In response to the publication of the draft report, Pruitt kept open the option to rewrite the findings. While on tour last week to oil and gas industry chiefs, he spoke on a Texas radio show declaring the EPA will review the “accuracy” of the assessment. “Frankly this report ought to be subjected to peer-reviewed, objective-reviewed methodology and evaluation,” he said, adding, apparently with a straight face, “Science should not be politicized.”

Yet, EPA staff scientists have already reviewed and signed off on drafts of the 700-page report. The review process, as Rutgers University scientist and lead author Bob Krup explained to Politico, is a “much more extensive process than a usual peer review, which does not typically come out as a paperback book.” Erick Davidson, president of the American Geophysical Union, added that the report was “based on 50-some years of published research, and each of those papers went through its own peer review.”

The call for additional peer-review and against politicizing science by Pruitt makes no sense outside of providing phony justifications for attacking climate science. The new EPA boss has made clear that he rejects scientific consensus that attributes to human activity the cause of rising temperatures. While calling into question the National Climate Assessment, Pruitt is preparing a “red team, blue team” debate in an attempt to elevate and legitimize climate-change denial. EPA spokeswoman Liz Bowman justified the exercise by remarking that climate science is constantly changing. “A new, fresh, and transparent evaluation is something everyone should support doing,” she said. The agency has also begun dismantling the few existing climate regulations, including limits to power plants, oil and gas drilling, and cars and trucks.

It is not only Pruitt’s EPA that is engaged in an offensive against climate science. The Department of Energy retweeted an op-ed by the libertarian Cato Institute that claimed Secretary Rick Perry is in the midst of a fight with climate scientists—and winning. The Department of Interior under Secretary Ryan Zinke recently reassigned dozens of staff, including Joel Clement, who went public after being involuntarily reassigned from studying the impact of sea level rise on native tribes in Alaska to accounting royalties from the oil and gas industry.

Nonetheless, the impacts of climate change continue to intensify. On the same day as the draft report was published, the National Oceanic and Atmospheric Administration (NOAA) confirmed that 2016 was the warmest year on record. Temperatures will continue to increase in the long term even if carbon dioxide emissions are drastically cut. If not, the report notes, average global temperatures could rise as much as 9 degrees Fahrenheit (5 Celsius) or more by the end of this century.

The report also evaluated recent scientific developments and controversies. It debunked the idea of a hiatus, or prolonged pause in temperature increases. “The surface and tropospheric temperature records do not support the assertion that long-term (time periods of 25 years or longer) global warming has ceased or substantially slowed, a conclusion further reinforced by recently updated and improved datasets.”

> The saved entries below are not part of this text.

CaIn3 (Pm-3m, No. 221), wavelength: 532, thickness: 10; r2SCAN, from the optical spectrum; intraband plasma frequency 7.37 eV
Sc2HfSe4 (P21/m, No. 11), wavelength: 633, thickness: 200; r2SCAN+rVV10, from the optical spectrum; intraband plasma frequency 2.12 eV
Nb9Pd (R-3m, No. 166); r2SCAN+rVV10, from the optical spectrum; intraband plasma frequency 4.63 eV
LiMgCdIn (Pmn21); r2SCAN, from the optical spectrum; intraband plasma frequency 6.12 eV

Calculated properties

Calculations on the (110) surface of Ta2VW3 (P4/mmm) (4.5 Å film) with HSE12s yield a calculated band gap E_g of 0.0 eV.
When monoclinic Si2GeO6 in No. 5 is calculated with rSCAN (remark: doubtful: it includes the strain energy of another functional's geometry), the alloy formation enthalpy from the P3221 parent compounds SiO2 and GeO2 is 10.21 meV per atom.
## SiO2 in C2
DFT-PBEsol results
static εr: 3.9
measured: SiO2 (amorphous, fused quartz): static permittivity = 3.9 (at 1 MHz)

## GaB₂P₃ in Imm2
PET-MAD-S 1.6 (machine-learned potential) results
remark: doubtful
lattice thermal conductivity (κxx + κyy + κzz)/3 at 300 K: 91.43 W/(m·K)
orientation-averaged phonon thermal conductivity at 300 K for isotopically pure material: 97.26 W/(m·K)

## Co₂SbAsS₂ in P2₁
HISS results
lowest Γ-point phonon frequency excluding acoustic modes (imaginary reported as negative): 137.5 cm⁻¹

## SnGe5Si2 in Cmm2, +1.5% biaxial strain in the (001) plane
DFT (LDA) results
cell volume per atom: 23.6 A^3/atom

## Cs2AuCl in Cmcm
SCAN+rVV10 results
me*: 0.72 m_0

## Sr₂H₄SeS₃ in Cm
mBEEF results
computed Eg^dir: 4.182 eV

## ZrIr2Ga in P4/mmm
MACE-MPA-0 (machine-learned potential) results
bulk elastic modulus: 202 GPa

## In4AsSb3 in Pmm2, -1% biaxial strain in the (001) plane
PET-OMat-S (machine-learned potential) results
E(ε) − E(0): 1.079 meV atom⁻¹
average in-plane normal stress (+ tensile, − compressive): -0.508 GPa

## La₂Ir₂Ni in Immm, under biaxial strain of +4.5% in the (001) plane
DFT-r2SCAN results
electronic DOS in a window of about ±0.2 eV centered on the Fermi energy: 0.499 states/eV per atom
E(ε) − E(0): 51.74 meV atom⁻¹
average in-plane normal stress (+ tensile, − compressive): 8.185 GPa

## MgAlIn₂ in I-4m2, under biaxial strain of +1.5% in the (001) plane
DFT-r2SCAN results
remark: without LO-TO splitting
highest-frequency Γ mode without LO–TO splitting: 196 cm⁻¹

## B₃PAsSb in Cm, +0.8% [100] uniaxial strain
PET-OMAD-S (machine-learned potential) results
cell volume per atom: 14.2 A^3/atom

## ordered Ba₀.₅Sr₀.₅CaOSe in P3m1
DFT-PBEsol results
elastic-constant Debye temperature TD: 250.0 K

First-principles data

| formula | space group | functional | result |
|---|---|---|---|
| Zn3BeSe4 | I-42m | HSE | calculated band-gap energy 2.9 eV |
| Heusler Cu2ZrAl | Fm-3m | r²SCAN | calculated band-gap energy 0.0 eV |
| AuTe2I | Pmma | r²SCAN+rVV10 | density 7.76 g/cm3; energy above the lowest-energy combination of other phases -21 meV atom⁻¹; atomization energy per atom 2.69 eV/atom; N(EF) 0.08 per eV per atom |
| orthorhombic Ba2ZnSe3 | Pnma | HSE06, with r²SCAN's spin-orbit correction | calculated photodiode Eg 2.50 eV |
| Ag2MgSiTe4 | I-4 | r²SCAN | density 5.17 g/cm3; energy above the lowest-energy combination of other phases 5 meV atom⁻¹; atomization energy per atom 2.99 eV/atom |
| gamma-TaON | - | r²SCAN | magnetization M 0.0 μB/atom |
| orthorhombic Sc11Ni4Al9 | Cmmm | r²SCAN | ΔEf -0.6 eV/atom |
| rhombohedral Ta2Cr2C3 | R-3m | r²SCAN | magnetization M 0.0 μB/atom |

Calculations on HfSnO4 (P2_1/m) (60% unlike-species pairs, P21/m ordering) with PBE0@PBE yield a calculated bandgap of 5.45 eV.
With PET-MAD-S 1.6 (machine-learned potential), we obtain for TiPtSe4 (P2/m) (remark: doubtful: it includes the strain energy of another functional's geometry) an E_form of -0.77 eV per atom.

Simulation summary

Ca16Mg12Pd (space group Cm) was studied in r2SCAN meta-GGA, where its volume equals 32 Å³ per atom. MnHfAs2 (space group #164) was studied in r2SCAN meta-GGA, where its volume equals 19 Å³ per atom.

{"compound": "Ge₆As₅P", "system": "two-dimensional structure", "method": "r2SCAN", "remark": "doubtful: it includes the strain energy of another functional's geometry", "energy of mixing from GeP and GeAs as such sheets [meV/atom]": 1.55}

This assessment also concluded that the science attributing the causes of extreme events is rapidly advancing. Droughts, heat waves, and flooding are among the most serious consequences of climate change. Examples of those tied to climate change include the European heat wave in 2003 and extreme temperatures in Australia in 2013. The report concludes that “frequency and intensity of extreme temperature events are virtually certain to increase in the future.”